One of the most common categories of receivables is Notes Receivable, which is not all that different from regular Accounts Receivable except for where payment deadlines are concerned. Whereas you would normally give a customer a two-month window to repay you with a regular receivable, with Notes Receivable this payment due date can be extended, generally up to a year or longer.
This extended payment timeframe is agreed upon between you and the customer (the debtor) by using a promissory note. A promissory note helps enforce your legal claim to the debtor's payment.
(What happens when it becomes clear that a customer is just not going to repay their debt? Find out by reading up on bad debt.)
If the note comes due within a year or less, then the Note Receivable is part of your current assets and will be noted as such on your balance sheet. If the note gives the debtor more than a year to pay, then the receivable becomes a long-term asset.
Another common receivable is Trades Receivable, which applies whenever you make a sale of a product or service to a customer on credit.
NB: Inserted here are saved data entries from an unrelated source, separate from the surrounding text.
Simulation summary

In$_2$GeTe (No. 122) was studied in PBEsol, where its calculated gap between filled and empty levels equals 0.000 eV.

Within HISS, a (101)-cut slab of Ta$_3$WMn$_2$ (about 12 Å thick ({310} on the underlying cubic axes), with Co for the outermost Mn) (remark: doubtful: a missing or small moment may come from starting with too little spin, or none) is found to have a work function of 4.12 eV.

Mg$_3$Y$_2$Co$_2$(1 0 0) (No. 65) (5.6 Å film) was studied in HISS (remark: doubtful: it includes the strain energy of another functional's geometry), where its surface energy equals 1.22 J/m2.

A neutral O vacancy (next to 2 Fe) in LiSr$_4$Fe$_3$O$_{12}$ (No. 229) (40-atom cell) was studied in r²SCAN (remark: doubtful), where its net spin moment of the cell equals 20.8 μB.

The (100) surface of MgHg2Zn2Te5 (I-4m2) (8.9 Å film) was studied in HSE06, where its surface energy equals 0.21 J/m2.

Ba$_4$CaTe$_5$(11$\bar{2}$0) (No. 166) (9.6 Å film) was studied in HSE06, where its electron affinity equals 2.23 eV.

Within HSE06, Nb$_2$W$_2$Mo$_3$(0 0 1) (No. 12) (14.1 Å film) is found to have a work function of 3.81 eV.

A neutral Co interstitial in SrRhCoO6 (P312) (27-atom cell) was studied in r²SCAN, where its largest shift of a host atom equals 0.270 Å.

Sn3GeSi2 (Cm) was studied in PBEsol (remark: without LO-TO splitting), where its highest zone-center phonon frequency equals 369 cm-1.

Within r²SCAN+D3(BJ), substitutional Cd on the In site in InGa$_7$Se$_6$S$_2$ (No. 156) (1 in 4) is found to have a calculated widest gap near the Fermi level of 1.085 eV and a calculated gap between filled and empty levels of 0.000 eV.

Substitutional As on the Ge site in BaMnGa$_2$Ge (No. 10) (1 in 6) was studied in PBEsol, where its density of states within about 0.4 eV of the Fermi level equals 0.403 states/eV per atom.

Within HSE06, La$_2$FeCoCGe$_2$(0 1 0) (No. 8) (8.0 Å film) is found to have a calculated band gap of 0.00 eV.

Nb$_4$V$_2$C$_3$(10$\bar{1}$0) (No. 157) (18.2 Å film) was studied in r²SCAN, where its calculated band gap equals 0.00 eV.

Substitutional Ca on the Sn site in RuSn$_2$ (No. 140) (1 in 16) was studied in HSE06 (remark: doubtful: it includes the strain energy of another functional's geometry), where its substitution energy equals -0.35 eV.

Lu substituting for Y (next to 2 Al, 10 Y and 1 Zn) in Y8ZnAl2 (P-1) (1 in 24) was studied in r²SCAN, where its substitution energy equals 0.10 eV.

A two-dimensional (2D) nanosheet of PtPdTe$_3$Se (No. 156) (1 layer) was studied in r²SCAN+D3(BJ) (remark: doubtful), where its density of states within about 0.2 eV of the Fermi level equals 0.599 states/eV per atom.

Cd$_5$S$_2$Se$_3$(1 0 0) (No. 5) (14.2 Å film) was studied in HSE06, where its mean distance to the nearest neighbour equals 2.505 Å, its distance between the film's outermost nuclei equals 13.90 Å and its shortest distance between two atoms equals 2.335 Å.

Se substituting for Si in Zn2SiO4 (I-42d) (1 in 6) was studied in r²SCAN+D4+SOC, where its calculated widest gap near the Fermi level equals 1.989 eV and its calculated gap between filled and empty levels equals 1.989 eV. Measurements on undoped Zn2SiO4 (willemite, R-3) find a band gap of 5.4 eV.

BeCdHg$_2$Te$_4$ (No. 82) was studied in r²SCAN, where its formation energy equals -0.34 eV/atom.

MnCoPtAl(1 1 0) (No. 216) (8.4 Å film) was studied in r²SCAN, where its surface energy equals 2.05 J/m2.

Within PBEsol, Sc$_2$Au$_3$In(10$\bar{1}$0) (No. 164) (8.2 Å film) is found to have a work function of 4.00 eV.

Within HSEsol, a sheet of WMoS4 (Cmm2) (2 layers) is found to have an ionization energy of 5.89 eV.

A neutral Ag vacancy in CaLaAgSe$_3$ (No. 11) (24-atom cell, from the pure elements) was studied in optB88-vdW, where its formation energy equals 0.77 eV.

Within r²SCAN+rVV10, V substituting for Ni in CuAl2-type Ta2Ni (I4/mcm) (1 in 8) is found to have a density of states within about 0.4 eV of the Fermi level of 0.866 states/eV per atom.

Within PBEsol, Na5AuBr3Cl (Cm) is found to have a formation energy of -1.35 eV/atom.

The (100) surface of Rb4IrO4 (I4/m) (4.1 Å film) was studied in HISS (remark: not the ground state), where its ionization energy equals 2.83 eV.

Within HISS+SOC, Hg$_2$Zn$_3$S$_5$(1 0 0) (No. 44) (3.9 Å film) (remark: doubtful: it includes the strain energy of another functional's geometry) is found to have a surface energy of 0.29 J/m2.

Within r²SCAN+rVV10, substitutional Y on the vanadium site (5-fold site) in V$_2$O$_5$ (No. 2) (1 in 8) is found to have a net spin moment of the cell of 0.000 μB and a largest spin moment on one atom of 0.304 μB.

A neutral Ti vacancy (site 1 of 2) in Ti3NbRu4 (P4/mmm) (32-atom cell) was studied in r²SCAN (remark: doubtful), where its density of states within about 0.4 eV of the Fermi level equals 0.348 states/eV per atom.

Within HSE06, hexagonal VSi$_2$(11$\bar{2}$0) (5.3 Å film) is found to have a calculated band gap of 0.00 eV. Experimentally, bulk VSi2 (P6222) has a band gap of 0 eV (a metal, no gap).

Within HISS, Sc$_2$RuZn$_2$(1 1 0) (No. 139) (6.8 Å film) (remark: doubtful) is found to have a density of states within about 0.2 eV of the Fermi level of 0.343 states/eV per atom.

Substitutional Ge on the Si site (5-fold site) in LaFeSi$_2$ (No. 63) (1 in 16) was studied in HSE06 (remark: doubtful: it includes the strain energy of another functional's geometry), where its substitution energy equals 0.52 eV.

The only difference between Trades Receivable and regular Accounts Receivable or Notes Receivable is that these accounting entries are the direct result of a sale made by your company.
Quick reminder that easy accounting software makes staying on top of your Accounts Receivable super straightforward.
Other Types of Receivables
What other kinds of receivables might you find yourself recording in the course of running your business? Interest Receivable is one possibility. This is interest earned on Notes Receivable or other assets are added to the Interest Receivable account at the end of each accounting period.
Other receivables include loans made to employees or other companies and advances on wages paid to employees. If you're unsure whether a receivable is distinct enough to merit its own account separate from general Accounts Receivable, ask yourself: does this receivable involve any different risk factors than other receivables? Will it be more (or less) difficult to liquidate than other receivables? If the answer is "yes," then you should definitely think about setting up a separate account for this receivable on your balance sheet.
Familiarizing yourself with the various types of receivables will help you to keep track of who owes you what—and when—in a more organized way. And that’s a crucial step to making sure you bring in the funds needed to maintain and grow your business!